The net_rx_action softirq runs on whatever CPU the IRQ affinity mask assigned to that NIC's IRQ. If your NIC is on CPU 0, all packet processing happens on CPU 0 unless RPS redirects work. The /proc/softnet_stat file is the primary visibility into per-CPU softirq saturation — if column 3 (budget exhausted) is non-zero and growing, you need to either raise netdev_budget, add more CPU to IRQ affinity, or enable RPS to move work to other CPUs.

Socket Layer: How connect(), accept(), recv(), send() Work

The socket API (Berkeley sockets) is the boundary between userspace and the kernel's network stack. Every send(), recv(), connect(), and accept() is a system call that crosses into kernel space. The kernel's socket implementation lives in net/socket.c, net/ipv4/af_inet.c, and the protocol handlers (tcp.c, udp.c). Understanding this layer helps you reason about backlog queue overflows, connection establishment latency, and why a process might block despite data being available.

// TCP client: connect() — the full path
//
// Application:
//   int fd = socket(AF_INET, SOCK_STREAM, 0);
//   connect(fd, (struct sockaddr *)&addr, sizeof(addr));
//
// Inside the kernel:

1. sock_create()        // creates struct socket + struct sock
                        // allocates inet_sock, sets sk_family = AF_INET
2. inet_hash_connect()  // finds a random ephemeral port (udp_refill_port range)

◆ ◆ ◆ ◆ ◆

Exercise 1 - List every .c source file named in the text on the kernel's network stack, in order of appearance.
Exercise 2 -
Using the text on the kernel's network stack, please answer these:
(a) Which file is the primary visibility into per-CPU softirq saturation?
(b) What does the socket API form the boundary between?
(c) To what value is sk_family set in the step for sock_create()?

Supplied information -
◆ ◆ ◆ ◆ ◆

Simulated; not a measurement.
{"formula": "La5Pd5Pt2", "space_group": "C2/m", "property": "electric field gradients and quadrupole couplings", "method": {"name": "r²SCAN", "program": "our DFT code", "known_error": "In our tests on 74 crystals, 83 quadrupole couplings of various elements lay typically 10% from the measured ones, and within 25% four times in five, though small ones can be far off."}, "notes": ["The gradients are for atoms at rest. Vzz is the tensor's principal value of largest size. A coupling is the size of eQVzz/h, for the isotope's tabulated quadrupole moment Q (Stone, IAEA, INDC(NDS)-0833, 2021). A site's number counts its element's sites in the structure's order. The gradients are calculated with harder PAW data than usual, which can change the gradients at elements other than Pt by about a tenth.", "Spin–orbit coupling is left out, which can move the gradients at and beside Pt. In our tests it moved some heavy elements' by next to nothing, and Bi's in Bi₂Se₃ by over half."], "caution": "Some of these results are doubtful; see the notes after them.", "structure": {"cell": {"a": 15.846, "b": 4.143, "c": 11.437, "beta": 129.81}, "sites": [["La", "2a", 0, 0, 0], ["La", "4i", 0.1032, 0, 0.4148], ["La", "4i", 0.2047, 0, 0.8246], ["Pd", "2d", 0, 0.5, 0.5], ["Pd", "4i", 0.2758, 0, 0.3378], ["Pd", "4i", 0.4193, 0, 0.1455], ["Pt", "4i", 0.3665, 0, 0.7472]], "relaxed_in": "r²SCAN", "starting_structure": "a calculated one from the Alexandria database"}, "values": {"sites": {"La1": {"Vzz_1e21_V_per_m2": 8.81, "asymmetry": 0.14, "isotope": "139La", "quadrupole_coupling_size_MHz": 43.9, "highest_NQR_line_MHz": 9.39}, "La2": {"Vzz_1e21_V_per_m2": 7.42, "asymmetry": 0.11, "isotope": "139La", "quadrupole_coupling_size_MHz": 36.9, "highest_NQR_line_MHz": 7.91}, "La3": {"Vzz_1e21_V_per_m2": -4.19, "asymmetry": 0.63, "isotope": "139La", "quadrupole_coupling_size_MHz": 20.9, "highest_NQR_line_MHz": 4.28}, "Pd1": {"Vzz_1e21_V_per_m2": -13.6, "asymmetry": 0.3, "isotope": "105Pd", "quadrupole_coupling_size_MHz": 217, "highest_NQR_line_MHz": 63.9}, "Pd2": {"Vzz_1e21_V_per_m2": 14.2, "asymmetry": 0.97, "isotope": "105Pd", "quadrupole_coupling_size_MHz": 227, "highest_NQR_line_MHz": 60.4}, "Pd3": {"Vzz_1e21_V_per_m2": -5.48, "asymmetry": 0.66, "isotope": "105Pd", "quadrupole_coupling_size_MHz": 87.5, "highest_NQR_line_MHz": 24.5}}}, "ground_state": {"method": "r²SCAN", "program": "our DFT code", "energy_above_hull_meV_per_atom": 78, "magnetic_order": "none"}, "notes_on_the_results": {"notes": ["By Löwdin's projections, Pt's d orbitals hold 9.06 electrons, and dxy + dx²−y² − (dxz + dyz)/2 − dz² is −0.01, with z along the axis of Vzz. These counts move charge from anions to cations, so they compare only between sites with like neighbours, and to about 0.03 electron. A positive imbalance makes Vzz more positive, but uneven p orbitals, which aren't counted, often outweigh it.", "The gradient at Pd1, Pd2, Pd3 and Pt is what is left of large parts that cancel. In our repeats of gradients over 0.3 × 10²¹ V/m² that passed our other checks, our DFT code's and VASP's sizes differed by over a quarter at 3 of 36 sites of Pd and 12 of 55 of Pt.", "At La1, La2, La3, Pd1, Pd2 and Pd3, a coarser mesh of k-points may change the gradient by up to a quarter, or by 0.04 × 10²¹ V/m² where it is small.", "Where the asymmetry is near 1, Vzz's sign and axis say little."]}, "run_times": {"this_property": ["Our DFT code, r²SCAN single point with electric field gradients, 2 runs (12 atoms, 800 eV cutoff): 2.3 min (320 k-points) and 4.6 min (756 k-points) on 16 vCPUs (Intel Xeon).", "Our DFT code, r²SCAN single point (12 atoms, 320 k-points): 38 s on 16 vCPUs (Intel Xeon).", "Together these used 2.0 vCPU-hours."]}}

◆ ◆ ◆ ◆ ◆

Task answer 1 -
net/socket.c
net/ipv4/af_inet.c
tcp.c
udp.c

Task answer 2 -
(a) /proc/softnet_stat
(b) Userspace and the kernel's network stack
(c) AF_INET